The special Nike gear that can't be found online along with outdoor and fitness equipment sold well in Dick's stores, Cramer noted. Yet, consumers are turning to Amazon and elsewhere to buy products not exclusive in Dick's stores, he said.
"Dick's is the best at what it does, but just about everything else that they sell you can get on Amazon," Cramer said.
Dick's plans to spend money at Facebook and Google to beef up its digital marketing and boost traffic on its website. The company also said it has to invest in robotics to mitigate its freight and shipping costs, an advantage that Amazon already has with its web services business, Cramer said.
"Dick's is just supposed to be a company that knows sporting goods. They know baseball bats, Air Jordans, not robotics for heaven's sake," the host said. "So Dick's has to keep plowing money into the most expensive, least-rewarding channel to keep up with Amazon, a company with much lower expenses.
"No wonder Senator Elisabeth Warren is calling for the break-up of Amazon.
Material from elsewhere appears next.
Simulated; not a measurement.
{"material": "amorphous Sn₀.₆Ta₀.₄O₂.₂ on GaN", "family": "amorphous insulators on GaN and silicon carbide", "design": {"channel": "GaN", "host": "Sn", "guest": "Ta", "share": 0.4, "nitrogen": 0}, "what": "one periodic stack of amorphous Sn₀.₆Ta₀.₄O₂.₂ and GaN(0001), with two interfaces", "formula": "Ga120Sn21Ta14H18N120O86", "method": "Quenched from the melt with the learned potential PET-MAD, and partly relaxed in r²SCAN with the channel's inner planes held. The barriers use this stack's line-up, HSE06 edges for the channel, and dielectric-dependent PBE0 edges for the vibrating glass. The channel is two mirrored halves, whose backs are capped with hydrogen and face each other across a gap.", "check_against_measurements": {"summary": "Barriers for holes were compared with 18 photoemission values from three groups, mostly of simple oxides on GaN. A change of insulator within one group's values was 0.63 eV off, against 1.03 eV for predicting no change, but among the metal oxides alone it was hardly better than predicting no change. Barriers for electrons failed the same check (1.6 eV off, no better than no change), and oxynitrides, the interface's own dipole and the other properties are unchecked.", "properties": {"barrier for holes": {"bar": "missed, with an error in a change of 0.63 eV, where 0.5 was allowed and predicting no change gives 1.03", "least_change_taken_as_resolved": "0.65 eV"}}, "failed": {"barrier for electrons": "an error in a change of 1.63 eV, against a bar of 0.50 and 1.60 for predicting no change"}}, "known_limit": "Against 12 measured cases on GaN and SiC, ten of this method's conduction edges were within about 0.8 eV, as often high as low. MgO's was about 3 eV too low, and that of an oxide of Al and Ti 1.5 eV too high. So a change in the barrier for electrons between insulators was no better than predicting none.", "caveats": ["By our own rule, a cell is partly crystallised if its cations' strongest Bragg peak is over half a perfect crystal's. Glassy ones have 0.15 to 0.4 of it, and some lie between.", "The hybrid's gaps of these glasses can miss those of real films by about 2 eV either way. Silica's is 9.9 eV against a measured 8.9 (Afanas'ev and Stesmans, 2000), and MgO's barriers on GaN are 2.3 eV for holes and 0.1 for electrons, against a measured 1.2 and 2.8 (Supardan and colleagues, 2019)."], "quench_ps": 14.4, "partly_crystallised": false, "strongest_bragg_peak_of_the_cations": 0.347, "barriers_ev": {"electrons": 0.494, "holes": 0.786}, "r2scan_gap_at_one_k_point_ev": 2.253, "largest_force_left_ev_angstrom":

It has all of the tools it needs to bring you in without even having to [give] money to Facebook and Google," he added.
Cramer also recommended Adobe and Salesforce.com because they work to make sure customers enjoy their experience and remember to come back. Investors could even make a bet on Honeywell, which sells robotics to Amazon, he said.
Shares of Dick's closed down more than 11 percent in Tuesday's session. The stock is up nearly 11 percent year to date.
"I think you gotta stay away because right now it's just too hard to be a brick-and-mortar retailer if you have too much commodity and merchandise that can be bought more cheaply and conveniently via Amazon Prime," Cramer said.
Disclosure: Cramer's charitable trust owns shares of Amazon, Salesforce.com, Faecbook, Honeywell, and Alphabet.